British Prime Minister David Cameron was the only leader among the European Union’s 27 members to refuse last week to join a plan under which nations submit their budgets for central EU review and limit the deficits they can run.

As the rift between Britain, which has its own currency, and the 17 nations that use the euro created uncertainty about the deal’s implementation, ratings agencies Moody’s and Fitch warned that the plan did not even properly address the problem of lowering existing European debt.

Stocks and the euro fell sharply Monday — to $1.3183 from $1.3370 — as market confidence in the plan and Europe’s ability to end the crisis ebbed. In Italy, one of the continent’s most troubled economies, workers angry about government austerity reforms went on strike and held nationwide rallies.

Cameron defended his actions in the House of Commons on Monday, telling U.K. lawmakers the fiscal pact that envisions using the EU’s executive arm as a budget watchdog could face even more political hurdles.

Under the deal, a central European authority would oversee nations’ future budgets and impose tougher spending controls. The participants would also agree to automatic penalties if countries spend too much.

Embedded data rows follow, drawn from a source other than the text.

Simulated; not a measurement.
{"formula": "C9H6FNO3S", "space_group": "P-1", "property": "Bader charges", "method": {"name": "r²SCAN+rVV10, with Bader's analysis of the density", "program": "our DFT code", "known_error": "In our tests on over 100 crystals, our DFT code's and VASP's mean charges of an element differed by 0.01 e in the median, and by about 0.3 e at most, in perchlorates, where our DFT code's match a calculation with all the electrons."}, "notes": ["Sites are numbered by element in the order of the structure's list, and are given only where an element's atoms differ by 0.05 e or more.", "A Bader charge is not an oxidation state: in a salt it's usually smaller, and in an alloy it also counts how the atoms share the space.", "Our own script averages the atoms' charges, and gives any maximum of the density on a bond between two like atoms of a non-metal or metalloid to those atoms.", "The remaining notes are on the crystal's structure and ground state.", "In a crystal of molecules, the gap in r²SCAN+rVV10 was typically 35 to 45% narrower than by G₀W₀ in our tests."], "structure": {"cell": {"a": 5.508, "b": 7.437, "c": 11.375, "alpha": 72, "beta": 76.8, "gamma": 86.61}, "sites": [["C", "2i", 0.0536, 0.2794, 0.2341], ["C", "2i", 0.0668, 0.2384, 0.4675], ["C", "2i", 0.1006, 0.1673, 0.685], ["C", "2i", 0.1348, 0.7578, 0.2848], ["C", "2i", 0.1704, 0.6884, 0.5017], ["C", "2i", 0.1736, 0.2361, 0.3381], ["C", "2i", 0.2011, 0.1654, 0.5621], ["C", "2i", 0.2351, 0.2482, 0.1406], ["C", "2i", 0.2695, 0.686, 0.3785], ["H", "2i", 0.1368, 0.6806, 0.7685], ["H", "2i", 0.2145, 0.7571, 0.1887], ["H", "2i", 0.2054, 0.1071, 0.7577], ["H", "2i", 0.2772, 0.6327, 0.574], ["H", "2i", 0.3827, 0.1046, 0.54], ["H", "2i", 0.4529, 0.6281, 0.355], ["O", "2i", 0.2588, 0.0709, 0.9729], ["O", "2i", 0.3871, 0.4082, 0.8957], ["O", "2i", 0.4476, 0.1922, 0.1787], ["N", "2i", 0.4073, 0.1863, 0.3052], ["S", "2i", 0.2373, 0.2553, 0.9856], ["F", "2i", 0.0416, 0.6843, 0.0112]], "relaxed_in": "r²SCAN+rVV10", "starting_structure": "a measured one from the Crystallography Open Database"}, "values": {"mean_charges_e": {"C": 0.09, "H": 0.08, "O": -1.14, "N": -0.54, "S": 3.36, "F": -0.72}, "charges_of_unlike_sites_e": {"C1": 0.07, "C2": 0.01, "C3": -0.04, "C4": -0.04, "C5": -0.02, "C6": 0.57, "C7": -0.03, "C8": 0.34, "C9": -0.02, "H1": 0.16, "H2": 0.07, "H3": 0.07, "H4": 0.05, "H5": 0.08, "H6": 0.05, "O1": -1.33, "O2": -1.34, "O3": -0.76}, "mean_basin_volumes_Å3": {"C": 10.4, "H": 6.2, "O": 16.6, "N": 14.8, "S": 5.5, "F": 14.8}}, "ground_state": {"method": "r²SCAN+rVV10", "program": "our DFT code", "energy_above_hull_meV_per_atom": 385, "magnetic_order": "none"}, "notes_on_the_results": {"notes": ["The remaining notes are on the crystal's structure and ground state.", "Its volume ends 11% smaller and its cell's b ends 7% shorter than in the measured structure from which it began. The calculation leaves out thermal and zero-point expansion."]}, "run_times": {"this_property": ["Our DFT code, r²SCAN+rVV10 single point with Bader charges (42 atoms, 105 k-points): 38 s on 16 vCPUs (AMD EPYC)."]}}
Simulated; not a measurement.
{"formula": "Sc4NiIr2Zn", "space_group": "R-3m", "property": "electric field gradients and quadrupole couplings", "method": {"name": "r²SCAN", "program": "dft", "known_error": "In our tests on 74 crystals, 83 quadrupole couplings of various elements lay typically 10% from the measured ones, and within 25% four times in five, though small ones can be far off."}, "notes": ["Spin–orbit coupling is left out, which can move the gradients at and beside Ir. In our tests it moved some heavy elements' by next to nothing, and Bi's in Bi₂Se₃ by over half."], "caution": "Some of these results are doubtful; see the notes after them.", "values": {"sites": null}, "structure": {"cell": {"a": 4.558, "c": 22.341}, "sites": [["Sc", "6c", 0, 0, 0.1223], ["Sc", "6c", 0, 0, 0.3726], ["Ni", "3a", 0, 0, 0], ["Ir", "6c", 0, 0, 0.2494], ["Zn", "3b", 0, 0, 0.5]], "relaxed_in": "r²SCAN", "starting_structure": "a calculated one from the Alexandria database"}, "ground_state": {"method": "r²SCAN", "program": "dft", "energy_above_hull_meV_per_atom": 5, "magnetic_order": "none"}, "notes_on_the_results": {"notes": ["The gradients are for atoms at rest. Vzz is the tensor's principal value of largest size, in 10²¹ V/m², and η its asymmetry. C_Q is the size of eQVzz/h, for ¹⁹¹Ir, which has spin 3/2 and Q = +816 mb (Stone, IAEA, INDC(NDS)-0833, 2021). A site's number counts its element's sites in the structure's order. None is given as a value, since a gradient at Ir didn't settle.", "The gradient at Ir didn't settle, since its Vzz of about −0.08 changes by 0.25 on a coarser mesh of k-points.", "Vzz at other sites: Sc1 −0.34, Sc2 +0.39, Ni +0.31, Zn −0.30.", "At another element's site that isn't called unsure, a coarser mesh of k-points may change the gradient by up to a quarter, or by 0.04 × 10²¹ V/m² where it is small."]}, "run_times": {"this_property": ["r²SCAN single point with electric field gradients (8 atoms, 2,916 k-points, 800 eV cutoff): 42 s on 16 vCPUs (AMD EPYC).", "r²SCAN single point with electric field gradients (8 atoms, 1,372 k-points, 800 eV cutoff): 97 s on 4 vCPUs (AMD EPYC).", "Together these used 18 vCPU-minutes."]}}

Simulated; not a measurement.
{"formula": "Bi2ZnB2O7", "space_group": "Pba2", "property": "the electronic and static permittivities, Born charges and optical vibrations at Γ", "method": {"name": "the dielectric response, starting from the crystal as relaxed in revPBE", "program": "our DFT code", "run_in": "revPBE", "as_run": ["Our DFT code calculated the response to a field and the vibrations at Γ by perturbation theory in revPBE, for the relaxed crystal."], "by_quantity": ["birefringence: revPBE, of the electrons alone, at long wavelengths; in size", "refractive index: revPBE, of the electrons alone, at long wavelengths"], "in_general": "Perturbation theory gives the electronic permittivity and, except in most magnets, the Born charges. Where it can't take the ground state's functional, another stands in. Harmonic vibrations give the ions' part. Against measurements, r²SCAN's electronic permittivity was typically 5% off (HSE06's 2%), at worst 31% high or 66% low, and the top frequency 3%. Across 120 crystals, r²SCAN's static permittivity was typically 4% off below 20, and 21% above. Our DFT code gives the electrons' response and force constants. A repeat uses VASP. Our own scripts take slopes where runs give only forces or Berry phases, impose symmetry and sum rules, find the modes, and apply Gonze and Lee's formulas."}, "notes": ["Our DFT code calculated the response to a field and the vibrations at Γ by perturbation theory in revPBE, for the relaxed crystal."], "structure": {"cell": {"a": 11.056, "b": 11.264, "c": 4.989}, "sites": [["Bi", "4c", 0.0191, 0.1907, 0.0012], ["Bi", "4c", 0.181, 0.5366, 0], ["Zn", "4c", 0.2435, 0.2623, 0.5103], ["B", "4c", 0.0134, 0.6261, 0.4556], ["B", "4c", 0.1151, 0.9801, 0.4943], ["O", "2a", 0, 0, 0.6159], ["O", "2b", 0, 0.5, 0.3648], ["O", "4c", 0.0198, 0.6405, 0.7488], ["O", "4c", 0.088, 0.3014, 0.3313], ["O", "4c", 0.1277, 0.6729, 0.3146], ["O", "4c", 0.1354, 0.0233, 0.2418], ["O", "4c", 0.1955, 0.9168, 0.645], ["O", "4c", 0.2018, 0.1781, 0.8439]], "relaxed_in": "revPBE", "starting_structure": "a measured one from the Crystallography Open Database"}, "values": {"electronic_permittivity": 4.52, "static_permittivity": 25.1, "refractive_index": 2.126, "birefringence": 0.087, "lowest_optical_vibration_at_Γ_in_cm⁻¹": 41, "highest_vibration_at_Γ_without_the_longitudinal_shift_in_cm⁻¹": 1308, "highest_vibration_at_Γ_with_the_longitudinal_shift_in_cm⁻¹": 1347}, "notes_on_the_results": {"notes": ["Electronic permittivity ε∞, with the ions held: 4.70 along a, 4.33 along b and 4.53 along c, with a mean of 4.52. Well below the gap and above the vibrations, the mean gives a refractive index of 2.126, and the birefringence is 0.087.", "Born charges in e, as means over directions, with their range over an element's sites: Bi +3.98 to +4.27, Zn +2.28, B +2.29 to +2.67, O −2.37 to −2.09.", "Static permittivity, with the ions free and the cell held: 42.1 along a, 18.1 along b and 15.0 along c, with a mean of 25.1. Of the 20.5 that the ions add to the mean, 7.15 comes from the vibration at 41 cm⁻¹ (kinetic energy 82% Bi and 12% O) and 1.78 from that at 89 cm⁻¹ (45% Bi, 37% O and 13% Zn). The polar vibrations' mean frequency, weighted by what each adds and taken over inverse squares, is 63 cm⁻¹.", "Optical vibrations at Γ, without the longitudinal shift, run from 41 to 1308 cm⁻¹, and number 141. The lowest one's kinetic energy is 82% Bi and 12% O, and the highest one's 75% B and 25% O. With the field that a long polar wave brings, the highest frequency in any direction is 1347 cm⁻¹."]}, "run_times": {"this_calculation": ["Our DFT code, revPBE DFPT Γ-point phonons, permittivity and Born charges with their ground state (48 atoms, 24 k-points, 96-point k-mesh for the field's response in a reduced basis): 42 min on 16 vCPUs (AMD EPYC)."]}}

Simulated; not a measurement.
{"formula": "LuNi2B2C", "space_group": "I4/mmm", "property": "the elastic constants, and the bulk, shear and Young's moduli", "method": {"name": "small strains, starting from the crystal as relaxed in vdW-DF-cx", "program": "VASP 6.6.1", "run_in": "vdW-DF-cx", "as_run": ["VASP strained the relaxed crystal, in vdW-DF-cx."], "in_general": "The cell is strained slightly along each independent direction, its atoms are relaxed, and the elastic constants are read from the stresses, in the ground state's own method and magnetic order. The moduli are Hill's means for a dense polycrystal at 0 K. They say how a perfect crystal gives at first, and nothing of when it yields or breaks. Our DFT code, VASP or ABINIT gives the forces and stresses, and our own scripts fit the constants to them. Outside our DFT code they also relax the atoms, and they correct VASP's stress for its cutoff."}, "notes": ["VASP strained the relaxed crystal, in vdW-DF-cx."], "values": {"bulk_modulus_in_GPa": 202, "shear_modulus_in_GPa": 77, "Young's_modulus_in_GPa": 205}, "structure": {"cell": {"a": 3.44, "c": 10.513}, "sites": [["Lu", "2a", 0, 0, 0], ["Ni", "4d", 0, 0.5, 0.25], ["B", "4e", 0, 0, 0.3581], ["C", "2b", 0, 0, 0.5]], "relaxed_in": "vdW-DF-cx", "starting_structure": "a calculated one from the Materials Project"}, "notes_on_the_results": {"notes": ["Elastic constants in GPa (atoms relaxed under strains of about 2%, x along a and y in the plane of a and b): C₁₁ = 289, C₁₂ = 174, C₁₃ = 142, C₃₃ = 320, C₄₄ = 57.4, C₆₆ = 151.", "A polycrystal, by Hill's mean: bulk modulus 202 GPa, shear modulus 77.0 GPa, Young's modulus 205 GPa, Poisson's ratio 0.33."]}, "run_times": {"this_calculation": ["The learned potential PET-OMat, finite-difference Hessian to precondition DFT's relaxation, 4 runs (6 atoms): 8 to 9 s each on 4 vCPUs (Intel Xeon), summing to 33 s.", "VASP, vdW-DF-cx relaxation in a fixed cell for the elastic constants, 4 runs (6 atoms, 20×20×20 k-mesh, 3 steps): 31 min to 1.9 h each on 16 vCPUs, summing to 4.6 h.", "Together these used 74 vCPU-hours."]}}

Markets had initially rallied Friday on news of the deal — despite Britain’s refusal to take part — but that optimism soured Monday as traders sought more short-term support for European financial markets. They were also disappointed that the European Central Bank sharply cut back its purchases of government bonds to $841 million last week, underlining the bank’s stance that indebted governments should dig out of their own debt problems.